_Document text_
Are our children getting a world-class education to prepare them for 21st century life after high school? The WA State Board of Education wants to hear your thoughts as they review high school graduation requirements for the first time in 22 years. Background information/presentations will be provided to help inform this critical discussion.

Join this important community conversation:

Wednesday, December 4
6 - 8 pm
North Seattle Community College
College Center Bldg Cafeteria
9600 College Way North

The WA State Board of Education will use feedback from this meeting and from community meetings across the state to define the purpose of the high school diploma and to draft recommendations for new high school graduation requirements. The outcomes will be shared with the public in spring 2008 with another round of community outreach meetings pre-finalization. For more info: visit the State Board of Education website.

Comments

Anonymous said…
Here is another meeting that should be publized, but not sure how to get the word out:

"Exploring the First Draft" of the Washington State Revised Mathematics Standards to be held on Thursday, December 6, 7:00-9:00 pm, at the Seattle Airport Hilton Hotel, Crystal A Room.

This session, sponsored by the Washington State Office of Public Instruction, is an opportunity for those interested in the Washington State Mathematics Standards to examine the draft, participate in open discussion, and provide feedback for improvement.

The First Draft to be released on December 4, 2007.

Questions to be asked are:
* Do the content priorities in the First Draft address the critical mathematics that students need to learn?
* Are the expectations clear so that students, teachers, parents, and item writers understand the skills and knowledge that students should aquire?
* Does the First Draft address the concerns raised by the SBE report, "Washington State Mathematics Standards Review and Recommendations"?

Presentors will be Terry Bergeson, Washington State Superintendent OSPI, and George W. Bright, Standards Coordinator OSPI, and Terry Rose and Art Mabbott, members of the Standards Revision Team.
I'm going to be attending the Graduation requirements meeting. What I would offer if they take public comment is this:

1) WA state students have to do a lot more than most high school students in this country. I've asked out of state friends/family in Tennessee, California, Wisconsin, Minnesota and Arizona. None of them have community service and none have a senior project. All have state tests but not all have the requirement to take and pass the test.

Many of you may not have kids in high school. It is more competitive than ever to get into college. Their grades need to be high and they need to have deep interests (not be a superficial joiner). Not to mention if they also want to do music, drama or sports. It's a lot to get done and done well in a short period of time. Oh yeah, and enjoy your last years of being a kid.

For those kids not going to college or those on the edge of dropping out, these requirements overwhelm them. I think it would be hard to do both the senior project and community service on your own without a parent available for guidance.

_Task requirements_
According to the text about the Washington State graduation requirements meeting, in which room of the Seattle Airport Hilton Hotel is the "Exploring the First Draft" session to be held?

_Provided material_
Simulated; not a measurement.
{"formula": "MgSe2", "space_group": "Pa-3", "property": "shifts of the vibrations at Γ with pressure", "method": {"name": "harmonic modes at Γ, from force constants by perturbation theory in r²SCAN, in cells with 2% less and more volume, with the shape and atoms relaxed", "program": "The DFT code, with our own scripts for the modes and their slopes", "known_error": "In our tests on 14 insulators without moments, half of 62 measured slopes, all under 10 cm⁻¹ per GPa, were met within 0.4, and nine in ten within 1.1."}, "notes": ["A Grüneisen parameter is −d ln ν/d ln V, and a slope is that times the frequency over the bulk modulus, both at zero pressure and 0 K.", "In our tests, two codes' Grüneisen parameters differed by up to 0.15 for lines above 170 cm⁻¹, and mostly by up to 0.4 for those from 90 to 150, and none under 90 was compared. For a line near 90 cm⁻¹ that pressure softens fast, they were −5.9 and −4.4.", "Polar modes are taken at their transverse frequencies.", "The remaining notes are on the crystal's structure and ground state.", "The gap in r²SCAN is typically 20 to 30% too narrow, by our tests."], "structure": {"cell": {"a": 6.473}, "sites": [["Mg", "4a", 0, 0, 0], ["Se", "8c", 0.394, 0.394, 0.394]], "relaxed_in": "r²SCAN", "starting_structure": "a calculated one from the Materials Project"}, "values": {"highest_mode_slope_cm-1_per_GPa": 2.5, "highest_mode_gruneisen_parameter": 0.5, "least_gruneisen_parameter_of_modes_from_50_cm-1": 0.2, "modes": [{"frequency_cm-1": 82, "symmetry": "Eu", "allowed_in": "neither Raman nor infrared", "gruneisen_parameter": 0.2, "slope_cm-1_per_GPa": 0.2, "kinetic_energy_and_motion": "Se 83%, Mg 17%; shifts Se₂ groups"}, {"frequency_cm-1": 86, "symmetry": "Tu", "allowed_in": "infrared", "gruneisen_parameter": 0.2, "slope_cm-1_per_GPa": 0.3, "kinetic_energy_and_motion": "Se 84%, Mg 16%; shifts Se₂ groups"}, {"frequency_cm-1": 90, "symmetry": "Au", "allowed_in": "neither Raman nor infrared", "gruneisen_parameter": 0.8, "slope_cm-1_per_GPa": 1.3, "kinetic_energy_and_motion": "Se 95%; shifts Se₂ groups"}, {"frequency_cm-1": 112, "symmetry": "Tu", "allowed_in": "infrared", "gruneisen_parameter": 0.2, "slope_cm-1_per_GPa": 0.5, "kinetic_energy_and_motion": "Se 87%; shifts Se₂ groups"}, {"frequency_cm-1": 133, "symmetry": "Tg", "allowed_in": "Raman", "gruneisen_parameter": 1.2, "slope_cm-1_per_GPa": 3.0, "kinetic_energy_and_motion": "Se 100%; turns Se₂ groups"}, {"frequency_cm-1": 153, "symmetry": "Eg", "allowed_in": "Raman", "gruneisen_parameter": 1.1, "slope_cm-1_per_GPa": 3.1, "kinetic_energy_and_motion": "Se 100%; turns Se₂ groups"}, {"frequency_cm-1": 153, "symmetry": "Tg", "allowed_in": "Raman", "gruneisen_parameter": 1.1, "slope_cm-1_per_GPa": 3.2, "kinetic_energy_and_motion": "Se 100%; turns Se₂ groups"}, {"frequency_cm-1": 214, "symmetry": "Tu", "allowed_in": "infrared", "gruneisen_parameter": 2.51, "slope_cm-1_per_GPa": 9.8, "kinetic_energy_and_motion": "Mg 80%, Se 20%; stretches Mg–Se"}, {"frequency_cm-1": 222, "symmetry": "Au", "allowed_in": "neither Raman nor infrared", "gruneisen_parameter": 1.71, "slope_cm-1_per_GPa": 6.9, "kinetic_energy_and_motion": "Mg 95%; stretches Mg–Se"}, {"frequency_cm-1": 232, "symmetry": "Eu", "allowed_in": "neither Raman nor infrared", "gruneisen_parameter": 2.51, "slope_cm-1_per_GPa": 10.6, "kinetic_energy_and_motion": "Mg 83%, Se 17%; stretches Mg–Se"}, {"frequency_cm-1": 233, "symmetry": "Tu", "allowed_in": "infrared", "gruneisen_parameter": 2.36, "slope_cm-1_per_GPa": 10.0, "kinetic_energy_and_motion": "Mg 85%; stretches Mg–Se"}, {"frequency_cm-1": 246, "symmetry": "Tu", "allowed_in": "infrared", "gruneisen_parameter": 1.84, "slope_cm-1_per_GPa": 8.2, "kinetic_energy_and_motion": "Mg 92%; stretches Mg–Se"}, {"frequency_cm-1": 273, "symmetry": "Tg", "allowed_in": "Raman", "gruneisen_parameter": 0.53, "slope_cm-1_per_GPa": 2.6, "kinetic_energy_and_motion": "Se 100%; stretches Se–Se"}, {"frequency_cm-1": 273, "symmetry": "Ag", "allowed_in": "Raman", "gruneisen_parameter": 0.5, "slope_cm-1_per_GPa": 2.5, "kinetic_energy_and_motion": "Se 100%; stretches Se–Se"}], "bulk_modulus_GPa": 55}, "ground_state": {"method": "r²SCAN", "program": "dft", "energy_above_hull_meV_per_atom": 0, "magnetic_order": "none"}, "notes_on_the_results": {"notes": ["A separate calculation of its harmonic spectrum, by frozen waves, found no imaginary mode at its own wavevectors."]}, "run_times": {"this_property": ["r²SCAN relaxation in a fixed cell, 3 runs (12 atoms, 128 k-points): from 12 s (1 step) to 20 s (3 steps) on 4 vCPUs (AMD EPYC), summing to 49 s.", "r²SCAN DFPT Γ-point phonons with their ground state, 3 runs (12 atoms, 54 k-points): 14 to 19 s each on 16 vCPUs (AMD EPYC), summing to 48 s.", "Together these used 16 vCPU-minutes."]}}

_Solution_
Crystal A Room